First is Ramesh Balsekar giving the meaning of ‘Wu Wei’ or non-volitional living, from his book The Ultimate Understanding:

Living volitionally, with volition, with a sense of personal doer-ship, is the bondage. Would, therefore, living non-volitionally be the way in which the sage lives? But the doing and the not-doing – the positive doing and the negative not-doing – are both aspects of ‘doing’. How then can the sage be said to be living non-volitionally? Perhaps the more accurate description would be that the sage is totally aware that he does not live his life (either volitionally or non-volitionally) but that his life – and everyone else’s life – is being lived.

What this means is that no one can live volitionally or otherwise; that, indeed, ‘volition’ is the essence of the ‘ego’, an expression of the ‘me’ concept, created by ‘divine hypnosis’ so that the ‘lila’ of life can happen. It is this ‘volition’ or sense of personal doer-ship in the subjective chain of cause-and-effect which produces satisfaction or frustration in the conceptual individual.

Again, what this means is that it is a joke to believe that you are supposed to give up volition as an act of volition! ‘Let go’ – who is to let go?

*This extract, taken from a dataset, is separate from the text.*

Machine-learning estimates, not calculations

At the ML-estimated HSE06 level, Fe interstitial [+2] in WSe2 (bulk 2H) shows a migration barrier of 1 eV. At the ML-estimated HSE06 level, the 1NN complex of an interstitial C atom with Ag substituting for Si in Si-I shows a binding energy (positive if they attract) (Fermi level at the valence band's top) of 1.21 eV. According to ML-predicted HSE06, Sc at a site normally held by Ti adjacent to Mg occupying one Ti site in anatase TiO2 (remark: shallow levels aren't counted) has a (-1/-3) level measured from the valence band maximum of 1.36 eV. At the surrogate HSE06 level, Ti on the Ga sublattice next to the As_Ga substitutional defect in β-Ga2O3 (space group C2/m) (remark: shallow levels aren't counted) shows a transition level above valence band (+3/+1) of 2.51 eV. At the ML-estimated HSE06 level, a complex of a C_O substitution and tellurium in place of one oxygen atom in zircon (ZrSiO4) (remark: shallow levels aren't counted) shows a ε(+2/+1) above the valence band maximum of 2.99 eV. At the estimated HSE06 level, a Mn_i interstitial beside substitutional Be on the Zn sublattice in ZnTe (space group F-43m) (remark: shallow levels aren't counted) shows a thermodynamic charge transition level (+1/0) from the valence band of 1.56 eV. At the surrogate HSE06 level, a nearest-neighbor pair of S in place of one O atom and a Ca atom occupying an In site in c-In2O3 shows a neutral-state association energy of 1.19 eV. According to ML-estimated HSE06, a vacancy on the Al sublattice directly beside a single Sc atom replacing Al in sapphire (Al2O3) has a binding energy of the pair in charge state +1 of 0.44 eV. At the ML-HSE06 level, a complex of a single K interstitial and a single Sc atom replacing Hf at nearest-neighbour separation in monoclinic HfO2 shows a binding energy evaluated at the conduction band's bottom of 0.24 eV. According to surrogate HSE06, the La_Zn-Y_Zn complex in InGaZnO4 (space group P2/m) (an ordered alloy) has a fixed-charge binding energy for La_Zn(+1) + Y_Zn(+1) → La_Zn–Y_Zn(+2) of -0.18 eV. At the ML-estimated HSE06 hybrid DFT level, P on Si's site next to vanadium (V, which isn't a vacancy) on Ge's site in zinc-blende SiGe (space group F-43m) (an ordered alloy) shows a binding energy (positive if they attract) (between neutral defects) of 1.89 eV. According to estimated HSE06, the first-neighbour pair formed by C at an interstitial site and the Ga_Si substitutional defect in α-quartz SiO2 (space group P3221) has a binding energy (attraction positive) for Ga_Si(-1) + C_i(-2) → Ga_Si–C_i(-3) of -1.09 eV.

The ‘letting-go’ can only happen as a result of the clear understanding of the difference between what-we-are and what-we-appear-to-be. And then, non-volitional life or being-lived naturally becomes wu wei, spontaneous living, living without the unnecessary burden of volition. Why carry your luggage when you are being transported in a vehicle?

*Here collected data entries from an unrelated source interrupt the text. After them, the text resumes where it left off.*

Estimated by a model fitted to DFT

crystal, functional, remark, interfacial work of separation [J m-2]
tetragonal Zr₂Si(001) on a rhombohedral PtTe(0001) substrate, estimated r2SCAN+rVV10, -, 2.46
hexagonal MoC(112̄0) on a TaN(112̄0) [P6̄m2] substrate, estimated r2SCAN+rVV10, -, 7.04
MoSi2-type TaNi₂(110) on a hexagonal Hf₃Al₃C₅(0001) substrate, estimated r2SCAN+rVV10, -, 3.73
rhombohedral Ni₃C(101̄4) on a bcc V(100) substrate, estimated r2SCAN+rVV10, -, 5.95
cubic ScSe(100) on a tetragonal SrWO₄(001) substrate, estimated r2SCAN+rVV10, this method failed a lab check: work of separation, 1.11
Rh(001) in contact with pseudobrookite-type Ta₃N₅(011), estimated r2SCAN+rVV10, this method failed its lab check, 2.57
Pm-3m Ti3AlC(100) on P63mc BeO(10-10), estimated r2SCAN+rVV10, this method failed a lab check: work of separation, 1.76
monoclinic TaAs₂(201̄) on an antifluorite Ir₂P(110) substrate, estimated r2SCAN+rVV10, -, 2.51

And here is Gurdjieff putting the same view differently, in an extract from P.D. Ouspensky, Conversation with Gurdjieff. In Search of the Miraculous – Fragments of an Unknown Teaching):

I asked G. what a man had to do to assimilate this teaching.

‘What to do?’ asked G. as though surprised. ‘It is impossible to do anything. A man must first of all understand certain things. He has thousands of false ideas and false conceptions, chiefly about himself, and he must get rid of some of them before beginning to acquire anything new. Otherwise the new will be built on a wrong foundation and the result will be worse than before.’

‘How can one get rid of false ideas?’ I asked. ‘We depend on the form of our perceptions. False ideas are produced by the forms of our perception.’

G shook his head.

‘Again you speak of something different,’ he said. ‘You speak of errors arising from perceptions but I am not speaking of these. Within the limits of given perceptions man can err more or err less. As I have said before, man’s chief delusion is his conviction that he can do. All people think that they can do, and the first question all people ask is what they are to do. But actually nobody does anything and nobody can do anything. This is the first thing that must be understood. Everything happens. All that befalls a man, all that is done by him, all that comes from him – all this happens. And it happens in exactly the same way as rain falls as a result of a change in the temperature in the higher regions of the atmosphere or the surrounding clouds, as snow melts under the rays of the sun, as dust rises with the wind.

‘Everyone finds that nothing is being done in the way it ought to be done. Actually everything is being done in the only way that it can be done. If one thing could be different everything could be different… Try to understand what I am saying. Everything is dependent on everything else, everything is connected, nothing is separate. Therefore everything is going in the only way it can go. If people were different everything would be different. They are what they are, so everything is as it is.’

This was very difficult to swallow.

‘Is there nothing, absolutely nothing, that can be done?’ I asked.

‘Absolutely nothing’.

‘And can nobody do anything?’

‘That is another question. In order to do it is necessary to be. And it is necessary first to understand what to be means.’

Food for thought at least.

You may not find this view amenable but you’ll see that it represents a moving of the goalposts in regard to the traditional academic freewill debate. The dilemma evaporates. We come right back to the Oracle at Delphi and the idea that in order to answer your question it would be necessary to ‘Know thyself’. I hope you find this interesting if not convincing.